Wednesday, September 7, 2011

God has plans

got the urge to write about today cos today's so awesome that i want to extract all my creative juices and give life back to my dying blogsite. by the way, got the title from a friend's fb status (thanks yna!).

i've been bugging my sis for quite some time to accompany me to cmc and cal in up diliman to find myself a master's degree program. however, she kept on insisting that she's so busy and have no time to accompany me. yesterday, i was really planning to take the step to bring direction to my pointless life and decided that hell yeah, i'm gonna go to upd and find something to do. lol. and so without giving my sister the choice to say no, i woke up early, dressed up and insisted that i'm coming with her to school. so yah, she agreed. while we were on our way, i BI-ed her and she decided she'll skip her classes to accompany me.

so we got to cal at around 11am, looked for the office for graduate studies and viola! found it beside the dept of sociology at the 3rd flr of faculty center. (whoa with the details) when i came in to the office, the receptionist?staff?assistant?or the dean? was so friendly and accommodating...initially. i told her that im wishing to apply for an ma program this second semester. HOWEVER...my enthusiasm went off when she said, "ay, for first sem ka na." i was like, you mean first sem, 2012???????wtf. and then she asked a follow up question, "anong program ba?" told her im planning to take up speech com and begged to accept my application and yezzzuh! she gave the stuff i have to fill out and everything and told me to submit all of them within the day. ARE YOU FUCK*N KIDDING ME? (that's because the deadline for submission was last AUGUST 12!!!! hahaha) well of course i bargained, gave myself an ultimatum to submit all of them the morning next day. i rushed to my previous office and thank god i have really kind ex-bosses who filled out my recommendation forms, which i would then collect the next day. i slept yesterday with a bothered mind--in other words, i was half asleep last night. lol

this morning, i went to collect my recommendation forms and headed to diliman to submit all of the requirements. got there at around 11am. i handed over the requirements to the receptionist?staff?assistant?or the dean? and after she reviewed everything, she told me to come back on oct 10 to get my admission slip!!!!!!!!!!!!!!!!!!!!!!!!!!!!!!!!!!!!!!! oh my, i was sooooo happy, well i still am. LOL. im excited and thrilled to be a student again. :) everything was just right and i feel that this is where i should be.

just a background, i left my job 6 months ago cos i felt it wasn't for me. looking back, i can say i was so immature for taking my job for granted coz HELLOOOOOO it's not easy to get a job. I repeat, IT'S NOT EASY TO GET A JOB (depending on the context. lol) I took a vacation for 2 months and been looking for a job since may. until today, i haven't gotten any call regarding any job offer. all throughout the process i felt dumb and stupid for not landing on a job. it was degrading that i felt worthless. imagine, im dating with my boyfriend and everything's on him since i left my job. well, it was a tough stuff to go through but im happy that i have the support of my parents even if my mom keeps on reminding me to give my career a good direction (you know, the phrase was not that endearing when it comes from your mother's mouth hahaha). So yah, it's hard yet im still happy because i get to spend that time i wanted with my family. way back when i was still working i felt i always needed to catch up with them that even if we're all under the same roof, I missed them everyday.
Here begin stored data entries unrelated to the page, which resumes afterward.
{"compound": "rhombohedral NaAsF₆", "space_group": "No. 146", "method": "r²SCAN", "mean atomic volume [Å³ per atom]": 15}
{"compound": "orthorhombic BiThO₆I", "space_group": "No. 29", "method": "r²SCAN+D4", "D_calc [g/cm³]": 8.35, "decomposition energy (negative if stable) [meV per atom]": 11}
{"compound": "rhombohedral HoKS₂", "space_group": "No. 166", "system": "temperature: 300, carriers: holes, doping: 19", "method": "r²SCAN", "hole mobility μh at 300 K along the second-highest-mobility axis (AMSET) [cm²/Vs]": 22, "polar optical phonon (POP) fraction of intrinsic hole scattering at 300 K [%]": 96, "μp from AMSET at 300 K and 10¹⁹ holes/cm³ [cm²/Vs]": 21, "p-type conductivity at p = 10¹⁹ cm⁻³ and 300 K (AMSET) [S/cm]": 34, "deformation potential constant for holes [eV]": 2.6}
{"compound": "hexagonal MnLiP₂", "space_group": "No. 194", "method": "r²SCAN", "formation enthalpy [eV/atom]": -0.4}
{"compound": "monoclinic Li₂GeO₃", "space_group": "No. 15", "expt.": "Li2GeO3 (Cmc21): volume 10.66 Å³/atom (diffraction)", "method": "r²SCAN", "mean atomic volume [Å³ per atom]": 8}
{"compound": "cubic AlZnLi₂", "space_group": "No. 216", "method": "r²SCAN", "D_calc [g/cm³]": 3.00, "cohesive energy per atom [eV/atom]": 2.29, "electronic density of states at the Fermi level N(EF) [per eV per atom]": 0.23}
{"compound": "Li3Ca4OsN4", "space_group": "Cmmm", "method": "PBEsol", "largest local moment [μ_B]": 0.09, "magnetization [T]": 0.02, "abs(P(EF)) [%]": 43, "energy gain of the FM state over the most stable alternative spin configuration [meV per magnetic atom]": 6}
{"compound": "hexagonal PtSr", "space_group": "No. 194", "method": "r²SCAN", "D_calc [g/cm³]": 8.53, "decomposition energy (negative if stable) [meV per atom]": -27, "cohesive energy per atom [eV/atom]": 4.64, "electronic density of states at the Fermi level N(EF) [per eV per atom]": 0.31}
{"compound": "wurtzite MgS", "space_group": "No. 186", "method": "time-dependent LDA", "TDDFT principal electron energy-loss peak position [eV]": 16.0}
{"compound": "Au2Ga2Sn", "space_group": "I4/mmm", "method": "r²SCAN", "width of the photon-energy range with indefinite permittivity [eV]": 0.00, "chroma in the L*a*b* color space": 3, "CIE 1976 lightness (L*)": 89, "color coordinate a*": 3, "CIE 1976 colour parameter b*": 0.00, "minimum plasma energy over polarizations [eV]": 6.19}
{"compound": "tetragonal PtCaSi", "space_group": "No. 109", "method": "r²SCAN", "formation enthalpy [eV/atom]": -1.0}
{"compound": "orthorhombic TlKTe₃", "space_group": "No. 44", "system": "gap: own, wavelength: 2000, thickness: 500", "method": "r²SCAN+rVV10 with independent particles and r²SCAN+rVV10's gap, at 2000 nm", "refractive index at 2000 nm (for photon energies below the direct gap)": 4.27, "birefringence at 2000 nm (if below the direct band gap)": 2.163}
{"compound": "monoclinic NbO₄Cl", "space_group": "No. 5", "method": "r²SCAN+rVV10", "wavenumber of the softest optical phonon [1/cm]": 38, "highest Γ-point phonon frequency including LO–TO splitting [1/cm]": 970, "total width of the hyperbolic bands [1/cm]": 740, "ω_min of the polar optical modes [1/cm]": 38}
{"compound": "monoclinic MgNa₂GeS₄", "space_group": "No. 7", "method": "DD-RSH-CAM with spin-orbit coupling", "calculated energy band gap [eV]": 4.7}
{"compound": "rhombohedral KGe₂SbTe₄", "space_group": "No. 166", "method": "r²SCAN+rVV10", "D_calc [g/cm³]": 5.53, "decomposition energy (negative if stable) [meV per atom]": 29, "cohesive energy per atom [eV/atom]": 3.05}
{"compound": "tetragonal Bi₂Li", "space_group": "No. 139", "method": "r²SCAN", "magnetic moment per atom [Bohr magnetons per atom]": 0.0}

## C14 Laves phase ZrRe2(10-10) slab, film thickness 13.7 Å
GGA-PBE results
work function: 3.88 eV

## In4Te3 in R-3m, neutral In-on-Te antisite (site 2 of 2), 28-atom cell, Te-rich
GGA-PBE results
remark: doubtful: it includes the strain energy of another functional's geometry
defect formation energy: 1.66 eV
formula & symmetry & case & theory & remark & net magnetic moment μ [μB per atom] & experiment \\
\hline
cubic barium iron oxide (BaFeO$_3$) & Pm-3m & under biaxial strain of -1.5% in the (001) plane & PBEsol & - & 0.69 & unstrained BaFeO3 (cubic perovskite, Pm-3m): saturation moment per atom = 0.7 μB (powder, in a saturating field, magnetisation) \\
L10 iron platinum & - & - & OFR2 & - & 1.64 & net moment = 1.7 μB/atom \\
tetragonal scandium manganese gold carbide (Sc$_2$MnAuC) & P4/mmm & external pressure of 4 GPa & PBEsol+SOC & not the ground state & 0.43 & - \\
theta-MnN & I4/mmm & +2.4% biaxial strain in the (001) plane & HSE06 & - & 0.00 & - \\
trigonal Ti$_2$Ta$_3$CN$_4$ & P3m1 & - & LDA & - & 0.00 & - \\
monoclinic VAlGaInAs$_4$ & Pm & +2.4% [100] uniaxial strain & r2SCAN+D3(BJ) & - & 0.25 & - \\
paramontroseite vanadium(IV) oxide & - & under biaxial strain of +2% in the (001) plane & r²SCAN & - & 0.33 & - \\
L12 CrPt3 & Pm-3m & - & r²SCAN & - & 0.73 & saturation moment per atom = 0.545 μB (Cu3Au type, 0 K, ordered state) \\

Simulation summary

When MoOF4 adsorbed on a full inhibitor layer of butanethiol (bound by BuSH → C4H9* + S* + ½ H2; 2.7 per nm²) on bare tungsten(110) (slab cell with a surface area of 1.48 nm²) is calculated with optB88-vdW//r2SCAN+rVV10 (remark: not checked against measurements; the inhibitors move aside, over an unknown barrier), the molecular E_ads, negative for exothermic adsorption is -2.62 eV.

now, i'm really thankful that God brought me to this direction. I know we took schooling for granted (if you dont agree with me, you're a geek!) but now, i'm gonna look at it as a better opportunity for my growth as an individual. this is not gonna be easy but i will give my all to finish this and graduate WITH HONORS. <3 to tin, ems, ma'am bong, and ma'am nona and my sister jam, THANK YOUUUUU. this will not happen without your help.